In 54 years on this Earth, Dan Burt has enjoyed few days better than Monday.

For starters, Duquesne announced it extended Burt’s contract to coach women’s basketball four years through the 2027-28 season.

Meanwhile, he was invited by Saint Vincent College to attend Pittsburgh Steelers training camp where he and his son watched practice and listened to a speech from Pro Football Hall of Famer Donnie Shell. He also found time to take his son go-karting and was so busy, he almost missed another big event.

“Today’s my birthday,” he said. “I just realized that.”

So what can he do for an encore Tuesday?

“Washington County Fair,” he said.

First of all, Burt will stop to count his blessings and review the notes he picked up from the Steelers and plugged into his phone about how to run a more efficient practice.

“It’s such a different game, and the breakdowns are different,” he said. “But you can pick up little things where you go, ‘OK, we can start our practices with a few more stations to deal with individual type of developmental skills.’ Hopefully, we’ll incorporate a few things.”

More to the immediate point, the contract extension gives Burt the opportunity to finish his career at Duquesne.

“When I took the position as the head coach 12 years ago, at the press conference I said this would be my last coaching job,” said Burt, who was a Duquesne assistant for six seasons before that. “I’ve been committed to that since Day 1. I’m really excited to be here for another four years, hopefully, four more years beyond that.

“In a time of uncertainty in college athletics, especially in recruiting, when you have someone who is from Pittsburgh (he’s a Trinity High School graduate), has been at a local school for 18 years, people know you’re committed to your university.

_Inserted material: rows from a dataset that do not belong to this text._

With r²SCAN+rVV10, we obtain for a free-standing (010) film of 6 cation layers cut from monoclinic (P21/c) Hf0.5Zr0.5O2 (Hf and Zr in alternate planes, 2×1 cell, bare) (remark: not checked against measurements) a size of the in-plane polar shift between the cation and anion sublattices in the middle of the film of 0.050 angstrom and a magnitude of the cation off-centring relative to the anions, perpendicular to the surface, at the centre of the film of 0.006 angstrom.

According to rVV10, InSbGeTe4 (R3m) (+2% biaxial strain in the (0001) plane, other dimensions held) has a ΔE vs. the undeformed cell of 7.135 meV/atom and an average in-plane normal stress (+ tensile, − compressive) of 1.716 GPa.
According to DFT-PBEsol, Be$_{5}$MgS$_{2}$Te$_{4}$ (P3m1, #156) (uniaxially strained by +3% along [0001], zero transverse strain) has a ΔE vs. the undeformed cell of 7.851 meV/atom and a uniaxial stress (tension positive) of 3.920 GPa.
At the DFT-PBEsol level, AuRbCsCl (R3m, #160) shows a low-frequency dielectric constant of 6.3.
At the PET-MAD-S 1.6 (machine-learned potential) level, ordered W$_{0.5}$Mo$_{0.5}$ (R3, #146) shows an average volume per atom of 16.0 Å³/atom.
According to DFT-PBEsol, ordered Sr$_{0.5}$Ca$_{0.5}$AgNiSi$_{2}$ (C222, #21) has a Θ$_{D}$ (elastic) of 377.7 K.
According to MACE-MPA-0 (machine-learned potential), Li2TlAsTe4 (I-42m) has an E$_{f}$ of -0.40 eV/atom.
At the DFT (r2SCAN) level, Al$_{2}$VF$_{4}$ (I4/mmm, #139) shows a net spin moment of 0.33 μB per atom.
At the DFT (r2SCAN) level, ScLaO$_{3}$ (R3c, #161) shows an E$_{f}$ of -3.86 eV/atom.
According to MACE-MPA-0 (machine-learned potential), CaZrSiGeO7 (P1) (remark: doubtful: the cell and its end members may not have kept one structure) has an E$_{mix}$ (ref. CaZrSi$_{2}$O$_{7}$ and CaZrGe$_{2}$O$_{7}$, both C2) of -0.116 meV/atom.
According to DFT (r2SCAN), Cs2SrFeO6 (Fm-3m) (remark: not the ground state; doubtful; without LO-TO splitting) has a highest optical phonon frequency at Γ of 646 cm⁻¹.
At the r²SCAN+rVV10 level, Nb$_{2}$ZrTe$_{6}$ (P$\bar{3}$1m, #162) (keeping the ZrTi$_{2}$Te$_{6}$ lattice) shows a density of states within about 0.2 eV of the Fermi energy of 0.670 states/eV per atom.
According to hybrid DFT (HSE06), Y2NiZnC (P4/mmm) has an average volume per atom of 18.1 Å³/atom.
According to r²SCAN+D4, AgSeO3 (P2_1/m) has an average volume per atom of 12.2 Å³/atom.
At the DFT (r2SCAN) level, TiTaWMo (Pm) shows a density of states within about 0.2 eV of the Fermi energy of 0.954 states/eV per atom, a mean Fermi velocity ⟨v$_{F}$⟩ of 4.124 10⁵ m/s, an orientationally averaged unscreened plasma frequency of 6.009 eV and a bulk resistivity × MFP, directional mean of 7.125 10⁻¹⁶ Ω m².
According to hybrid DFT (HSE06), Hf3TiC2N2 (P4/mmm) has an E$_{f}$ of -1.45 eV/atom.
According to PET-OMat-S (machine-learned potential), HfMgSe$_{3}$ (R$\bar{3}$, #148) has a G$_{H}$ of 25.21 GPa, a modulus of elasticity (Hill average) of 66.30 GPa, an elastic stiffness c11 of 96.14 GPa, an elastic stiffness c12 of 45.82 GPa, an elastic stiffness c13 of 40.00 GPa and an elastic stiffness c33 of 94.14 GPa.
According to DFT (r2SCAN), NbW$_{2}$ (Cmcm, #63) (+1.2% equibiaxial strain in (100)) has a longest Nb–neighbour distance in the first coordination sphere of 2.835 angstrom and a lattice strain perpendicular to the (100) planes of -0.851 %.
At the AM05+U+SOC level, GaGd$_{3}$O$_{6}$ (R3, #146) shows a largest atomic spin magnetic moment of 6.826 Bohr magnetons and a magnitude of the largest atomic orbital magnetic moment of 0.009 Bohr magnetons.
According to PET-OMAD-S (machine-learned potential), Cu$_{2}$Au$_{3}$Zr$_{3}$ (P$\bar{6}$2m, #189) (remark: without LO-TO splitting) has a highest optical phonon frequency at Γ of 234 cm⁻¹.
At the rVV10 level, TiMnTe4 (P-3m1) (at 0.5 GPa) shows a lowest optical phonon frequency at Γ (imaginary shown as negative) of 26.70 cm⁻¹.
At the DFT (r2SCAN) level, ordered Cs$_{1.5}$Rb$_{0.5}$S (P$\bar{4}$m2, #115) (external pressure of 1.5 GPa) shows a lowest optical phonon frequency at Γ (imaginary shown as negative) of 46.44 cm⁻¹, an average ε$_{∞}$ of 3.332, a direction-averaged n(0) of 1.825 and a double refraction (n$_{e}$ − n$_{o}$) of 0.000.
According to DFT (r2SCAN), RuHf$_{3}$N$_{4}$ (Cmmm, #65) (keeping the Hf$_{3}$TiN$_{4}$ lattice) has a ⟨d$_{NN}$⟩ of 2.215 angstrom and an average of the 6 shortest interatomic distances from the Ru site of 2.269 angstrom.
At the PET-MAD-S 1.6 (machine-learned potential) level, Sb$_{2}$AlAs$_{3}$ (P$\bar{3}$m1, #164) shows a lowest optical phonon frequency at Γ (imaginary shown as negative) of -89.41 cm⁻¹.
According to OFR2, MoV (Fd$\bar{3}$m, #227) has an E$_{f}$ of -0.11 eV/atom.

First-principles data

HSE06 hybrid DFT run on Mg2ZnCd2S5 (magnesium zinc cadmium sulfide) [No. 44] (remark: doubtful: it includes the strain energy of another functional's geometry) finished: energy of mixing from Mg2Zn3S5 and Mg2Cd3S5 in the Imm2 structure = 1.945 meV/atom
First-principles data

r2SCAN+rVV10 run on brookite TiO2(100) (Pbca, free-standing slab, 6 cation layers), indices based on a 9.2 × 5.4 × 5.1 Å unit cell, bare surfaces (remark: not checked against measurements; the k-mesh can miss a band edge) finished: electron affinity from the bulk CBM, averaged over both surfaces = 5.29 eV
DD-RSH-CAM run on CuAu-ordered GaAlAs2, Mo_Ga, alloy with ordered site occupancies finished: maximum stable charge state = 1 e, lowest stable charge state = -1 e
PBEsol on HSE06 geometries run on monoclinic IGZO (P2/m), W_In–V_Ga complex, Ga and Zn ordered in rows, charge +2, spin 1, on the In site with 6 O at a mean 2.19 Å, about C1 symmetry, nucleus: W with 7 O at 1.79 to 2.44 Å, part of the defect, 4.5 Å from the atom with the most spin (remark: transition-metal guests' couplings missed their lab check; the PAW potential made test molecules' isotropic parts too large; the isotropic part lacks core polarization) finished: isotropic hyperfine parameter a for ¹⁸³W = -0.08 MHz
PBE0-D3(BJ)//ωB97X-D3(BJ) run on reaction ZrCl3(NC4H8)(g) → ZrCl3(g) + NC4H8(g), ligand: pyrrolidino (remark: not checked against measurements) finished: energy required to break the bond at T = 0 K = 3.73 eV
r2SCAN+rVV10 run on F/Si(100)-(2×1) (1 ML, one F per dimer atom), Cl atom (in BCl2; bonded to B; one of 2 alike) of reacted BCl3 (split into BCl2F (with F from the slab, with no bond to the surface) and Cl (on Si)), 0.85 nm⁻² coverage (remark: other products may be lower) finished: internuclear distance of the chlorine-boron bond = 1.74 Å, vertical position with respect to the top non-H surface atom prior to adsorption = 2.2 Å
HSE06-D3(BJ)//r2SCAN+rVV10 run on amorphous SiO2 with 4.1 OH per nm², reaction Mo(CO)6 → Mo(CO)5* + CO at a full inhibitor layer of 1,2,4-triazole (bound by triazole + OH* → C2H2N3* + H2O; 3.4 per nm²), 1.45 nm² cell (remark: not checked against measurements; one patch of a glass that a learned potential made; the slab has a lower form) finished: transition-state level, with the zero of energy at the separated reactants = 1.16 eV, barrier height measured from the adsorbed state = 1.78 eV, shift of the transition-state energy by the inhibitor, inhibited less uninhibited surface, each at its best site = 0.90 eV, E(adsorbed products) − E(separated reactants) = 0.91 eV, overall energy change of reaction from isolated reactants to isolated products = 1.08 eV
HSE06 run on PbZrO3 (Pbam), Sn on Pb's site, on the 4g site with 4 O neighbours at a mean 2.50 Å finished: d_NN(Sn–O) at q = +2 = 1.97 Å, Sn off-site displacement, q = +2 = 0.54 Å, d_NN(Sn–O) at q = 0 = 2.19 Å, Sn off-site displacement, q = 0 = 0.21 Å, d_NN(Sn–O) at q = -2 = 2.18 Å, Sn off-site displacement, q = -2 = 0.26 Å
rev-vdW-DF2//r2SCAN+rVV10 run on amorphous Al2O3 with 7.2 OH per nm², reaction O-H* + MoCl5 → O-MoCl4* + HCl at a full inhibitor layer of benzotriazole (bound by benzotriazole + OH* → C6H4N3* + H2O; 3.6 per nm²), 1.11 nm² cell (remark: not checked against measurements; a structure isn't fully relaxed; from a constrained structure, not a true saddle; one patch of a glass that a learned potential made; the slab has a lower form) finished: transition-state level, with the zero of energy at the separated reactants = 3.33 eV, barrier height measured from the adsorbed state = 3.86 eV, shift of the transition-state energy by the inhibitor, inhibited less uninhibited surface, each at its best site = 4.35 eV
r2SCAN run on MoSi2-type Hf2Cu (I4/mmm), at the r2SCAN equilibrium geometry finished: ⟨v_F⟩ = 4.74 ×10⁵ m/s
transition-state theory on HSE06-D3(BJ)//r2SCAN+rVV10 run on model native oxide of Mo: a-MoO3, 4.1 OH nm⁻², reaction O-H* + MoO2Cl2 → O-MoO2Cl* + HCl at a full inhibitor layer of (dimethylamino)trimethylsilane (bound by SiMe3(NMe2) + H* → SiC3H9* + C2H7N; 2.7 per nm²), 1.46 nm² periodic slab, gas held at 10 Pa (remark: not checked against measurements; a surface atom is drawn up, over an unknown barrier; from a constrained structure, not a true saddle; one patch of a glass that a learned potential made; the products lie above the transition state; with estimated vibrations) finished: log₁₀ of the net reaction rate per surface site (s⁻¹) at 250 °C, side reactions ignored = 0.4, log₁₀ of the net reaction rate per surface site (s⁻¹) at 400 °C, side reactions ignored = 0.0, log₁₀ of the net reaction rate per surface site (s⁻¹) at 550 °C, side reactions ignored = -0.1
HSE06 run on zinc-blende AlAs (F-43m), C on As's site next to a vacancy of As, in its lowest form at each charge (remark: the pair may not be bound; not checked against measurements) finished: CTL (0/-2) referenced to the valence band edge, cell volume changed hydrostatically by -1.5% = 1.651 eV, CTL (0/-2) referenced to the valence band edge, cell volume changed hydrostatically by +1.5% = 1.720 eV, thermodynamic transition level 0/-2 above the valence band edge for +2% biaxial strain on (001), in the most stable defect orientation = 1.556 eV, (0/-2) charge transition level above the VBM at +1% strain under uniaxial stress along [110], most favorable defect orientation = 1.668 eV
optB88-vdW//r2SCAN+rVV10 run on amorphous HfO2 with 6.7×10¹⁴ OH/cm², reaction ZrCp(NMe2)3 → Zr(C5H5)(NMe2)2* + NMe2* (ZrCp(NMe2)3 = (cyclopentadienyl)tris(dimethylamido)zirconium), A = 1.19 nm² per cell (remark: r2SCAN+rVV10 missed its lab check on barriers; a lower path may exist; includes a rearrangement of the surface; one patch of a glass that a learned potential made; the saddle may be that of another motion) finished: barrier height measured from the adsorbed state = 1.41 eV
r2SCAN run on orthorhombic titanium monosilicide (Pnma), freestanding 0.91 nm (010) film, thickness of 5 atomic planes finished: relaxed interlayer distance between layers 1 and 2 from the top = 1.766 Å, relaxed interlayer distance between layers 2 and 3 from the top = 1.832 Å, relaxed interlayer distance between layers 3 and 4 from the top = 1.832 Å
rev-vdW-DF2//r2SCAN+rVV10 run on bare TiN(100), MoO2Cl2 adsorbed on a full inhibitor layer of diethyl sulfide (bound by Et2S → C2H5S* + C2H5*; 2.2 per nm²), less one molecule per cell,, 1.78 nm² cell (remark: not checked against measurements) finished: E_ads of the molecule (negative = bound) = -3.87 eV
PBEsol run on zinc-blende boron nitride, Sn_B, net charge +1 e (remark: from a small supercell, whose images affect the defect strongly) finished: Sn–N interatomic distance (4 closest N neighbours) = 1.88 Å, Sn–N stretching force constant for the 4 nearest N neighbors = 29.0 eV/Å²
HSE06 run on aluminum nitride, N_Al, charge -1, spin 1/2, about Cs symmetry, nucleus: N with 4 Al at 1.80 to 2.22 Å, 2.7 Å from the atom with the most spin finished: isotropic hyperfine parameter A_iso of ¹⁴N = 2.57 MHz, dipolar hyperfine coupling T of ¹⁴N (A∥ = A_iso + 2T) = 1.45 MHz, quadrupolar coupling constant C_Q for nitrogen-14 = -0.43 MHz, EFG asymmetry parameter η = 0.18, atomic spin population (Voronoi partitioning) = 0.023 electrons, s-projected spin magnetization within the atom's PAW sphere = 0.001 electrons
CCSD(T)//ωB97X-D3(BJ) run on gas-phase DEA reaction SiF3(NH3) + e⁻ → SiF2(NH3) + F⁻ (remark: not checked against measurements) finished: thermodynamic threshold energy at 0 K = 0.93 eV
HSE06 run on LuAl (Pbcm), r2SCAN structure, axes c < a < b finished: ⟨v_F⟩ = 3.65 ×10⁵ m/s
HSE06 on r2SCAN geometries run on a-In–Ga–Zn–O with cation ratio In:Ga:Zn = 5:1:3, In atom (bonded to 6 O; 3.36 Å from the defect) at an O vacancy (charge +2; the missing O was bonded to 3 In and 1 Ga; nearest metals In at 2.3 Å, In at 2.3 Å, Ga at 2.5 Å, In at 2.6 Å and In at 3.4 Å) (remark: such values missed their lab check, which had only other elements; a learned potential made the glass) finished: ¹¹⁵In quadrupolar coupling constant C_Q = 263 MHz
B2GP-PLYP-D3(BJ)//ωB97X-D3(BJ) run on the gas-phase dissociative ionization e⁻ + RhO(OH)2 → Rh(OH)2 + O⁺ + 2 e⁻ (remark: not checked against measurements) finished: thermodynamic threshold energy at 0 K = 17.84 eV
r2SCAN run on Bi solute at the Σ5(310)[001] STGB in fcc Cu, optimal segregation site, A = 0.81 nm² per solute atom finished: shortest Bi–Cu interatomic distance involving the solute = 2.73 Å, Bader charge of the Bi solute = 0.26 e, V_Voronoi of the Bi solute = 15.9 Å³
r2SCAN+rVV10 run on Mo(110) slab with a p(2×1) array of O adatoms in threefold-coordinated hollows (½ monolayer), Cl atom (bonded to Ti; one of 2 alike) of intact adsorbed TiCl4, 0.89 nm⁻² coverage (remark: partly dissociated, with a bond stretched by over 18%; at best metastable, as a reacted form is lower) finished: internuclear distance of the chlorine-titanium bond = 2.21 Å, vertical position with respect to the top non-H surface atom prior to adsorption = 3.0 Å
harmonic transition-state theory on rev-vdW-DF2 run on reaction Ru(PhEt)* + O* → Ru(cyclo[C(CH2CH2)CHCHCHCHCH])* + OH* on Ru(10-15), PhEt: ethylbenzene (remark: this method missed its lab check on barriers) finished: log10 of the forward rate coefficient in s⁻¹ per surface site at 200 °C, for unit coverages of the reactants = -5.8, log10 of the forward rate coefficient in s⁻¹ per surface site at 300 °C, for unit coverages of the reactants = -2.6, log10 of the forward rate coefficient in s⁻¹ per surface site at 400 °C, for unit coverages of the reactants = -0.4, log10 of the reverse rate constant in s⁻¹ at 300 °C, per site at unit coverages = -2.1
r2SCAN run on amorphous In-Ga oxide (In:Ga = 1:2), In atom (neighbours O at 2.10, 2.11, 2.21, 2.23, 2.36 and 2.46 Å; nearest metal Ga at 3.15 Å; 4.54 Å from the defect) at an O vacancy (charge +1; the missing O was bonded to 1 In and 2 Ga; nearest metals Ga at 1.7 Å, In at 2.1 Å, Ga at 2.5 Å, In at 3.1 Å and Ga at 3.6 Å) (remark: a learned potential made the glass; this form is never the stable one in HSE06) finished: s-projected atomic spin population (PAW sphere) = 0.001 electrons, p-projected spin density integrated over the atomic PAW sphere = 0.000 electrons, spin-up minus spin-down d occupation in the atom's PAW sphere = 0.000 electrons
r2SCAN+rVV10 run on W_2/ML-WS2 (ML = monolayer), lowest-energy 3D or upright configuration finished: shortest intracluster W–W distance = 2.20 Å, minimum distance to surface S atoms = 2.44 Å, net Bader charge of the cluster = 0.55 e, net spin magnetisation of the cluster by Hirshfeld partitioning = 1.1 Bohr magnetons, metal–support adhesion energy of the whole cluster, with the free cluster held in its adsorbed shape (positive if bound) = 1.85 eV
RPBE + defect scattering theory run on tetragonal Al4Ca (I4/mmm), Cl_Ca (remark: not checked against measurements) finished: isotropic average of the dilute-limit defect resistivity per at.% = 9.29 μΩ cm per at.%
HSE06 run on tetragonal LaRhSi3 (I4mm), at the r2SCAN equilibrium geometry finished: ρ₀λ product along a (constant mean free path approximation) = 16.8 ×10⁻¹⁶ Ω m², ρλ along the c axis at constant λ = 19.1 ×10⁻¹⁶ Ω m², resistivity-mean free path product ρλ in the constant-λ approximation (from the orientationally averaged conductivity) = 17.5 ×10⁻¹⁶ Ω m²
RPBE//rev-vdW-DF2 run on ring ligand loss from adsorbed Mo(cyclo[CCHCHCHCHCH])(C6H6) to give Mo(C6H6)* and cyclo[CCHCHCHCHCH]* on the Si termination of Mo3Si(110) (remark: this method puts whole depositions too far uphill) finished: ΔE of reaction with adsorbates at infinite separation = -0.43 eV
HSE06 run on B-tantala (C2/c), Er_Ta, chemical potentials referenced to the elemental phases (remark: a hybrid suits this metal reservoir poorly; the guest's 4f shell is frozen; not checked against measurements) finished: formation energy (E_F = E_g/2) = 1.40 eV, energetically most favorable charge state, Fermi level halfway between VBM and CBM = -2 e, E_form at the VBM (q = 0) = 3.83 eV, E_form at the VBM (q = -2) = 6.16 eV
B2GP-PLYP-D3(BJ)//ωB97X-D3(BJ) run on the gas-phase dissociation As(tBu)Cl2 → As(tBu)Cl + Cl (remark: not checked against measurements) finished: energy required to break the bond at T = 0 K = 3.31 eV
LAK on r2SCAN geometries run on amorphous indium-zinc oxide (1:2 In:Zn), O atom (bonded to 1 In and 3 Zn; 2.76 Å from the defect) at an O vacancy holding one H (charge +1; as H on metal; the missing O was bonded to 1 In and 3 Zn; nearest metals Zn at 1.6 Å, Zn at 2.3 Å, In at 2.3 Å, Zn at 2.9 Å and Zn at 3.6 Å) (remark: such values missed their lab check; a learned potential made the glass; includes a lasting rearrangement of the glass) finished: C_Q (e²qQ/h) of ¹⁷O = 2.08 MHz
optB88-vdW//rev-vdW-DF2 run on splitting of an adsorbed SiC species into atomic C and atomic Si, both adsorbed on Ir(111) (remark: the same calculation in rev-vdW-DF2 missed its lab check) finished: energy barrier for the surface reaction from the adsorbed initial state = 0.20 eV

“Any time you can tell your local kids or your international players, ‘Hey, look, I’ve been here for 12 years, I’ve been with the program for 18 years and I have a new four-year contract,’ there are very few coaches in America who can say that.”

Burt is grateful to find stability in a profession that often does not offer it.

“When you are a male coaching a women’s sport, you don’t know if you’re ever going to get that opportunity at the highest level,” he said. “When I was an assistant for 15 years, my goal was always just to become a head coach at a good Division III school, if I could do that.”

Burt took advantage of his chance and became the Duquesne program’s winningest coach of all-time with a 209-132 (.613) record, 107-66 (.618) in the Atlantic 10. Since he took the job, the 209 victories rank third by any A-10 school, behind Fordham (215) and Dayton (210). The 107 conference victories are seventh all-time in league history. The 2023-24 season marked Burt’s seventh with at least 20 victories (21), and 13 in the conference tied the program record.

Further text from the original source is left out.